Whoa whoa whoa, WTF? Why is the class this type of method is declared in its first parameter instead of its invocant? What even is that object that ended up as its invocant instead, and where is it coming from?

Before this can be explained, first we’ll need to understand a little bit about what the metaobject protocol (MOP) is. The MOP is a feature specific to Rakudo through which the behaviour for all objects that can exist in Raku are implemented. These are implemented based on kinds (types of types), such as classes, roles, and grammars. The behaviour for any type is driven by what is called a higher-order working (HOW), which is a metaobject. These are typically instances of a metaclass of some sort. For instance, HOWs for classes are created by the Metamodel::ClassHOW metaclass.

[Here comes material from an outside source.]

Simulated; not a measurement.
{"material": "Ca(111) on TaC(001) (rock salt structure)", "family": "metal films on conducting carbides and nitrides", "design": {"metal": "Ca(111)", "substrate": "TaC(001)"}, "interface": "Ca(111) on TaC(001) (rock salt structure)", "metal_structure": "fcc", "model": "A clean film on a clean face, at 0 K. It is strained to a common cell with at least six of its atoms to a layer, and never to a smaller one or a multiple of that, even where the two lattices match, so it usually meets the face at many different sites. The work of adhesion is the work to part them, or twice the metal's surface energy if that is less. The contact angle follows from it by the Young–Dupré equation.", "method": "r²SCAN+rVV10 with PAW at 450 eV, in the DFT code. The learned potential PET-MAD searched for the face's reconstruction and the film's placing, and DFT relaxed the lowest that it found, with the ceramic's lower half held and the film's outer layers rigid. There is no dipole correction. Each material's crystal and surface energy, and an insulator's band edges, were calculated once beforehand, and aren't among this design's timed runs.", "check_against_measurements": {"summary": "The work of adhesion was compared with published wetting, mostly read at second hand (Samsonov 1980, Xiao 1996, Nicholas 1998, Frage 2002, and others). Nearly all is of liquid drops, whose works were divided by 0.78, the median ratio of the liquids' measured tensions to the calculated surface energies. Only six pairs on these crystals were scored, too few for a verdict. Changes between Ag, Cu, Co and Ni on TiN were 0.89 J/m² off, against 1.68 for predicting none. The one change of substrate was 2.7 J/m² off, against a single doubtful angle for Co on ZrN, so the least change is supported only for a change of metal. On TiN and TiC, Ag, Cu, Co and Sn came out 0.5 to 1.2 J/m² too high. Pairs that reacted in the laboratory or were disputed were left out, though some are allowed here, such as Co on TiC. The angle was not scored, and the height is unchecked. Those six are all on the rock salt structure. Two that were found later, Cu on Mo₂C and Ag on Ti₂SnC, were missed by 0.1 and 0.2 J/m². The second was calculated to wet fully, so its value is just twice silver's surface energy. The other structures are unchecked, as are films of Sb, Bi and compounds.", "properties": {"work of adhesion": {"bar": "missed, with an error in a change of 1.30 J/m² where at most 0.45 was allowed, on 4 independent changes where 8 were needed", "least_change_taken_as_resolved": "1.5 J/m²"}}}, "known_limit": "The work to part is the strained film's, while the metal's surface energy is the unstrained one. The contact angle, the cap on the work of adhesion and any interface energy therefore mix the two, and may be biased where the strain changes the film's area by over 5%, as it does in this cell. The size of that bias wasn't calculated.", "caution": "Some of these results are doubtful; see the notes after them.", "work_of_adhesion_J_per_m2": 1.12, "work_to_part_J_per_m2": 1.78, "work_to_part_before_sides_relax_J_per_m2": 2.18, "work_to_part_by_PET_MAD_J_per_m2": 1.38, "given_back_as_sides_relax_J_per_m2": {"film": 0.34, "ceramic": 0.06}, "contact_angle_degrees": 0, "metal_surface_energy_J_per_m2": 0.56, "ceramic_surface_energy_mean_of_both_faces_J_per_m2": 2.14, "first_layer_above_highest_ceramic_atom_angstrom": 2.44, "first_layer_to_nearest_ceramic_atom": {"Ca–C": {"least_angstrom": 2.53, "mean_angstrom": 2.58, "film_atoms": 12, "film_atoms_near_the_least": 12, "near_means_within_angstrom": 0.35}, "Ca–Ta": {"least_angstrom": 3.17, "mean_angstrom": 3.29, "film_atoms": 12, "film_atoms_near_the_least": 12, "near_means_within_angstrom": 0.35}}, "in_the_top_angstrom_of_a_cell_of_the_bare_face": "1 C and 1 Ta", "area_angstrom2": 148.8, "film_principal_strains": [-0.0167, -0.0539], "angle_as_laid_between_film_shortest_in_plane_bond_and_face_shortest_repeat_degrees": 15.9, "k_mesh": [2, 2, 1], "structure_relaxed_by_PET_MAD": {"cell_angstrom": [[3.15, 12.599, 0.0], [-12.599, -3.15, 0.0], [0.0, 0.0, 30.117]], "elements": ["C", "C", "C", "C", "C", "C", "C", "C", "C", "C", "C", "C", "C", "C", "C", "Ta", "Ta", "Ta", "Ta", "Ta", "Ta", "Ta", "Ta", "Ta", "Ta", "Ta", "Ta", "Ta", "Ta", "Ta", "C", "C", "C", "C", "C", "C", "C", "C", "C", "C", "C", "C", "C", "C", "C", "Ta", "Ta", "Ta", "Ta", "Ta", "Ta", "Ta", "Ta", "Ta", "Ta", "Ta", "Ta", "Ta", "Ta", "Ta", "C", "C", "C", "C", "C", "C", "C", "C", "C", "C", "C", "C", "C", "C", "C", "Ta", "Ta", "Ta", "Ta", "Ta", "Ta", "Ta", "Ta", "Ta", "Ta", "Ta", "Ta", "Ta", "Ta", "Ta", "C", "C", "C", "C", "C", "C", "C", "C", "C", "C", "C", "C", "C", "C", "C", "Ta", "Ta", "Ta", "Ta", "Ta", "Ta", "Ta", "Ta", "Ta", "Ta", "Ta", "Ta", "Ta", "Ta", "Ta", "Ca", "Ca", "Ca", "Ca", "Ca", "Ca", "Ca", "Ca", "Ca", "Ca", "Ca", "Ca", "Ca", "Ca", "Ca", "Ca", "Ca", "Ca", "Ca", "Ca", "Ca", "Ca", "Ca", "Ca", "Ca", "Ca", "Ca", "Ca", "Ca", "Ca", "Ca", "Ca", "Ca", "Ca", "Ca", "Ca", "Ca", "Ca", "Ca", "Ca", "Ca", "Ca", "Ca", "Ca", "Ca", "Ca", "Ca", "Ca"], "positions_angstrom": [[-7.875, 1.574, 5.5], [-7.875, 4.724, 5.5], [-7.875, 7.873, 5.5], [-4.726, 1.574, 5.5], [-4.726, 4.724, 5.5], [-4.726, 7.873, 5.5], [-7.875, -1.576, 5.5], [-1.576, 1.574, 5.5], [-1.576, 4.724, 5.5], [-1.576, 7.873, 5.5], [-1.576, 11.023, 5.5], [-11.025, -1.576, 5.5], [-11.025, 1.574, 5.5], [1.574, 7.873, 5.5], [1.574, 11.023, 5.5], [-9.45, -0.001, 5.703], [-9.45, 3.149, 5.703], [-9.45, 6.298, 5.703], [-6.3, -0.001, 5.703], [-6.3, 3.149, 5.703], [-6.3, 6.298, 5.703], [-6.3, 9.448, 5.703], [-3.15, -0.001, 5.703], [-3.15, 3.149, 5.703], [-3.15, 6.298, 5.703], [-3.15, 9.448, 5.703], [3.149, 12.598, 5.703], [-0.001, 3.149, 5.703], [-0.001, 6.298, 5.703], [-0.001, 9.448, 5.703], [-9.449, -0.0, 7.799], [-9.449, 3.15, 7.799], [-9.449, 6.299, 7.799], [-6.299, 0.0, 7.799], [-6.299, 3.15, 7.799], [-6.299, 6.299, 7.799], [-6.299, 9.449, 7.799], [-3.15, 0.0, 7.799], [-3.15, 3.15, 7.799], [-3.15, 6.299, 7.799], [-3.15, 9.449, 7.799], [0.0, 0.0, 7.799], [0.0, 3.15, 7.799], [0.0, 6.299, 7.799], [0.0, 9.449, 7.799], [-7.874, 1.575, 7.799], [-7.874, 4.724, 7.799], [-7.874, 7.874, 7.799], [-4.724, 1.575, 7.799], [-4.724, 4.724, 7.799], [-4.724, 7.874, 7.799], [-7.874, -1.575, 7.799], [-1.575, 1.575, 7.799], [-1.575, 4.724, 7.799], [-1.575, 7.874, 7.799], [-1.575, 11.024, 7.799], [-11.024, -1.575, 7.799], [-11.024, 1.575, 7.799], [1.575, 7.874, 7.799], [1.575, 11.024, 7.799], [-7.867, 1.583, 10.038], [-7.866, 4.728, 10.043], [-7.872, 7.885, 10.049], [-4.727, 1.581, 10.041], [-4.724, 4.734, 10.065], [-4.73, 7.872, 10.068], [-7.87, -1.574, 10.051], [-1.573, 1.572, 10.048], [-1.579, 4.723, 10.046], [-1.583, 7.874, 10.045], [-1.581, 11.016, 10.039], [-11.026, -1.565, 10.054], [-11.007, 1.58, 10.034], [1.574, 7.879, 10.018], [1.564, 11.024, 10.035], [-9.426, -0.009, 10.02], [-9.436, 3.168, 10.006], [-9.43, 6.309, 9.97], [-6.294, -0.0, 10.005], [-6.281, 3.16, 10.026], [-6.307, 6.311, 10.036], [-6.299, 9.456, 10.035], [-3.175, 0.011, 10.011], [-3.149, 3.153, 10.028], [-3.15, 6.298, 10.036], [-3.171, 9.447, 10.028], [0.005, -0.003, 10.021], [0.001, 3.167, 10.02], [-0.013, 6.292, 9.968], [-0.015, 9.442, 10.007], [-9.436, 0.022, 12.382], [-9.453, 3.174, 12.338], [-9.466, 6.3, 12.35], [-6.295, 0.006, 12.437], [-6.297, 3.155, 12.331], [-6.321, 6.308, 12.359], [-6.315, 9.464, 12.34], [-3.163, -0.006, 12.402], [-3.14, 3.145, 12.328], [-3.143, 6.298, 12.35], [-3.159, 9.45, 12.337], [-0.017, -0.004, 12.37], [0.012, 3.17, 12.353], [0.012, 6.307, 12.349], [-0.0, 9.436, 12.335], [-7.865, 1.606, 12.106], [-7.884, 4.735, 12.132], [-7.912, 7.881, 12.138], [-4.727, 1.579, 12.129], [-4.723, 4.73, 12.17], [-4.746, 7.871, 12.176], [-7.87, -1.57, 12.145], [-1.564, 1.558, 12.122], [-1.55, 4.727, 12.135], [-1.574, 7.862, 12.13], [-1.58, 10.989, 12.115], [-11.037, -1.546, 12.135], [-10.988, 1.612, 12.096], [1.569, 7.881, 12.068], [1.547, 10.997, 12.094], [-4.42, -0.159, 14.842], [-2.928, 6.186, 14.833], [-6.201, 3.042, 14.84], [-8.481, 0.199, 14.852], [-9.815, -2.881, 14.832], [-3.356, 9.56, 14.857], [-6.76, 6.4, 14.861], [-9.701, 3.615, 14.826], [0.402, 3.67, 14.801], [-2.839, 2.807, 14.796], [2.626, 12.252, 14.848], [0.124, 9.1, 14.821], [-2.369, -0.126, 18.176], [-0.663, 6.15, 17.953], [-3.4, 3.586, 18.244], [-6.005, 0.899, 18.147], [-8.578, -1.731, 18.254], [-1.747, 9.812, 18.23], [-4.452, 7.244, 18.139], [-7.086, 4.55, 18.253], [-9.692, 1.9, 18.197], [0.298, 2.375, 18.177], [-8.078, 8.246, 18.217], [1.95, 8.827, 18.165], [-0.162, 0.309, 21.413], [1.413, 6.608, 21.413], [-1.212, 3.983, 21.413], [-3.837, 1.359, 21.413], [-6.461, -1.266, 21.413], [0.363, 10.283, 21.413], [-2.262, 7.658, 21.413], [-4.886, 5.033, 21.413], [-7.511, 2.409, 21.413], [-10.136, -0.216, 21.413], [-5.936, 8.708, 21.413], [-8.561, 6.083, 21.413], [-4.362, -0.741, 24.617], [-2.787, 5.558, 24.617], [-5.411, 2.934, 24.617], [-8.036, 0.309, 24.617], [-10.661, -2.316, 24.617], [-3.837, 9.233, 24.617], [-6.461, 6.608, 24.617], [-9.086, 3.983, 24.617], [0.888, 4.508, 24.617], [-1.737, 1.884, 24.617], [2.463, 10.808, 24.617], [-0.162, 8.183, 24.617]]}, "structure_relaxed_by_DFT": {"cell_angstrom": [[3.15, 12.599, 0.0], [-12.599, -3.15, 0.0], [0.0, 0.0, 30.117]], "elements": ["C", "C", "C", "C", "C", "C", "C", "C", "C", "C", "C", "C", "C", "C", "C", "Ta", "Ta", "Ta", "Ta", "Ta", "Ta", "Ta", "Ta", "Ta", "Ta", "Ta", "Ta", "Ta", "Ta", "Ta", "C", "C", "C", "C", "C", "C", "C", "C", "C", "C", "C", "C", "C", "C", "C", "Ta", "Ta", "Ta", "Ta", "Ta", "Ta", "Ta", "Ta", "Ta", "Ta", "Ta", "Ta", "Ta", "Ta", "Ta", "C", "C", "C", "C", "C", "C", "C", "C", "C", "C", "C", "C", "C", "C", "C", "Ta", "Ta", "Ta", "Ta", "Ta", "Ta", "Ta", "Ta", "Ta", "Ta", "Ta", "Ta", "Ta", "Ta", "Ta", "C", "C", "C", "C", "C", "C", "C", "C", "C", "C", "C", "C", "C", "C", "C", "Ta", "Ta", "Ta", "Ta", "Ta", "Ta", "Ta", "Ta", "Ta", "Ta", "Ta", "Ta", "Ta", "Ta", "Ta", "Ca", "Ca", "Ca", "Ca", "Ca", "Ca", "Ca", "Ca", "Ca", "Ca", "Ca", "Ca", "Ca", "Ca", "Ca", "Ca", "Ca", "Ca", "Ca", "Ca", "Ca", "Ca", "Ca", "Ca", "Ca", "Ca", "Ca", "Ca", "Ca", "Ca", "Ca", "Ca", "Ca", "Ca", "Ca", "Ca", "Ca", "Ca", "Ca", "Ca", "Ca", "Ca", "Ca", "Ca", "Ca", "Ca", "Ca", "Ca"], "positions_angstrom": [[-7.875, 1.574, 5.5], [-7.875, 4.724, 5.5], [-7.875, 7.873, 5.5], [-4.726, 1.574, 5.5], [-4.726, 4.724, 5.5], [-4.726, 7.873, 5.5], [-7.875, -1.576, 5.5], [-1.576, 1.574, 5.5], [-1.576, 4.724, 5.5], [-1.576, 7.873, 5.5], [-1.576, 11.023, 5.5], [-11.025, -1.576, 5.5], [-11.025, 1.574, 5.5], [1.574, 7.873, 5.5], [1.574, 11.023, 5.5], [-9.45, -0.001, 5.703], [-9.45, 3.149, 5.703], [-9.45, 6.298, 5.703], [-6.3, -0.001, 5.703], [-6.3, 3.149, 5.703], [-6.3, 6.298, 5.703], [-6.3, 9.448, 5.703], [-3.15, -0.001, 5.703], [-3.15, 3.149, 5.703], [-3.15, 6.298, 5.703], [-3.15, 9.448, 5.703], [3.149, 12.598, 5.703], [-0.001, 3.149, 5.703], [-0.001, 6.298, 5.703], [-0.001, 9.448, 5.703], [-9.449, 0.0, 7.799], [-9.449, 3.15, 7.799], [-9.449, 6.299, 7.799], [-6.299, 0.0, 7.799], [-6.299, 3.15, 7.799], [-6.299, 6.299, 7.799], [-6.299, 9.449, 7.799], [-3.15, 0.0, 7.799], [-3.15, 3.15, 7.799], [-3.15, 6.299, 7.799], [-3.15, 9.449, 7.799], [0.0, 0.0, 7.799], [0.0, 3.15, 7.799], [0.0, 6.299, 7.799], [0.0, 9.449, 7.799], [-7.874, 1.575, 7.799], [-7.874, 4.724, 7.799], [-7.874, 7.874, 7.799], [-4.724, 1.575, 7.799], [-4.724, 4.724, 7.799], [-4.724, 7.874, 7.799], [-7.874, -1.575, 7.799], [-1.575, 1.575, 7.799], [-1.575, 4.724, 7.799], [-1.575, 7.874, 7.799], [-1.575, 11.024, 7.799], [-11.024, -1.575, 7.799], [-11.024, 1.575, 7.799], [1.575, 7.874, 7.799], [1.575, 11.024, 7.799], [-7.873, 1.58, 10.038], [-7.87, 4.727, 10.045], [-7.881, 7.877, 10.051], [-4.724, 1.579, 10.034], [-4.727, 4.731, 10.066], [-4.727, 7.87, 10.066], [-7.88, -1.576, 10.038], [-1.571, 1.571, 10.056], [-1.574, 4.727, 10.047], [-1.582, 7.873, 10.048], [-1.577, 11.018, 10.034], [-11.028, -1.569, 10.064], [-11.017, 1.577, 10.042], [1.573, 7.876, 10.026], [1.568, 11.024, 10.049], [-9.437, -0.009, 9.972], [-9.447, 3.164, 9.957], [-9.438, 6.305, 9.93], [-6.298, -0.001, 9.938], [-6.285, 3.152, 9.979], [-6.307, 6.311, 9.983], [-6.307, 9.442, 9.997], [-3.166, 0.012, 9.97], [-3.144, 3.155, 9.992], [-3.152, 6.294, 9.984], [-3.171, 9.45, 9.982], [0.003, -0.004, 9.977], [-0.003, 3.16, 9.976], [-0.01, 6.292, 9.928], [-0.005, 9.439, 9.959], [-9.434, 0.008, 12.316], [-9.452, 3.166, 12.281], [-9.457, 6.298, 12.335], [-6.298, -0.0, 12.396], [-6.295, 3.147, 12.273], [-6.312, 6.3, 12.308], [-6.31, 9.455, 12.286], [-3.168, -0.003, 12.327], [-3.144, 3.147, 12.277], [-3.146, 6.302, 12.294], [-3.159, 9.453, 12.279], [-0.017, -0.005, 12.314], [0.01, 3.166, 12.31], [0.004, 6.302, 12.332], [0.0, 9.436, 12.278], [-7.869, 1.592, 12.113], [-7.887, 4.731, 12.132], [-7.9, 7.871, 12.153], [-4.728, 1.577, 12.133], [-4.728, 4.728, 12.17], [-4.734, 7.875, 12.178], [-7.874, -1.571, 12.139], [-1.574, 1.566, 12.146], [-1.559, 4.734, 12.145], [-1.567, 7.867, 12.13], [-1.58, 11.004, 12.112], [-11.028, -1.556, 12.156], [-11.004, 1.603, 12.114], [1.572, 7.875, 12.086], [1.557, 11.003, 12.119], [-4.091, -0.129, 14.847], [-2.91, 6.32, 14.824], [-6.274, 2.891, 14.817], [-8.659, 0.143, 14.864], [-9.639, -3.037, 14.824], [-3.214, 9.721, 14.825], [-6.695, 6.27, 14.86], [-9.7, 3.564, 14.826], [0.32, 3.633, 14.828], [-2.945, 2.974, 14.794], [2.78, 12.321, 14.863], [0.222, 9.121, 14.82], [-2.324, -0.14, 18.188], [-0.653, 6.14, 17.926], [-3.363, 3.566, 18.234], [-5.978, 0.856, 18.112], [-8.562, -1.757, 18.23], [-1.717, 9.792, 18.206], [-4.428, 7.23, 18.081], [-7.03, 4.495, 18.224], [-9.657, 1.881, 18.191], [0.334, 2.354, 18.164], [-8.036, 8.209, 18.212], [1.979, 8.793, 18.189], [-0.136, 0.289, 21.426], [1.439, 6.588, 21.426], [-1.186, 3.963, 21.426], [-3.811, 1.339, 21.426], [-6.436, -1.286, 21.426], [0.389, 10.263, 21.426], [-2.236, 7.638, 21.426], [-4.861, 5.013, 21.426], [-7.485, 2.388, 21.426], [-10.11, -0.236, 21.426], [-5.91, 8.688, 21.426], [-8.535, 6.063, 21.426], [-4.336, -0.761, 24.629], [-2.761, 5.538, 24.629], [-5.386, 2.913, 24.629], [-8.01, 0.289, 24.629], [-10.635, -2.336, 24.629], [-3.811, 9.213, 24.629], [-6.436, 6.588, 24.629], [-9.06, 3.963, 24.629], [0.914, 4.488, 24.629], [-1.711, 1.864, 24.629], [2.488, 10.788, 24.629], [-0.136, 8.163, 24.629]]}, "work_of_adhesion_is_capped": "The calculated work to part is larger than the metal's own work of cohesion, so the work of adhesion is the latter. The work to part is the interface's, and a margin of under about 0.1 J/m² doesn't settle which would break first.", "notes_on_the_results": {"warnings": ["The first layer's atoms have moved sideways against one another by 1.0 Å in rms, so that layer has turned or rearranged under the rest of the film, and the results are for that structure. In PET-MAD this placing takes 1.38 J/m² to part, against a median of 1.36 for all 16."]}, "run_times": ["search of a film's placings with PET-MAD (168 atoms): 115 s on 16 vCPUs (AMD EPYC).", "r²SCAN+rVV10 relaxation of a slab, 5 runs (48 to 168 atoms): 20 to 648 s each on 16 vCPUs (AMD EPYC)."]}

The HOW for any given object can be introspected. How is this done? How, you ask? How? HOW!? By calling HOW on it, of course!

role Foo { }
say Foo.HOW.^name; # OUTPUT: Metamodel::ParametricRoleGroupHOW

Methods of HOWs are called metamethods, and these are what are used to handle the various behaviours that types can support. Some examples of behaviours of kinds that metamethods handle include type names, attributes, methods, inheritance, parameterization, and typechecking. Since most of these are not features specific to any one kind, these are often mixed into metaclasses by metaroles. For instance, the Metamodel::Naming metarole is what handles naming for any type that can be named.

So that third type of method declaration from earlier? That doesn’t actually declare a method for a class; instead, it declares a metamethod that gets mixed into that class’ HOW, similarly to how metaroles are used. The .^ dispatch operator is just sugar for invoking a metamethod of an object using that object as its first argument, which metamethods accept in most cases. For instance, these two metamethod calls are equivalent:

say Int.^name;         # OUTPUT: Int
say Int.HOW.name(Int); # OUTPUT: Int

Metamethods are the tool we’ll be using to implement Christmas carols purely as types.

Spreading the Joy

To start, instead of having a Christmas::Carol role that gets done by Christmas carol classes, let’s make our carols roles mixed into a Christmas::Carol class instead. Through this class, we will stub the methods a Christmas carol should have, like it was doing as a role, but in addition will hold on to a dictionary of Christmas carols by their name.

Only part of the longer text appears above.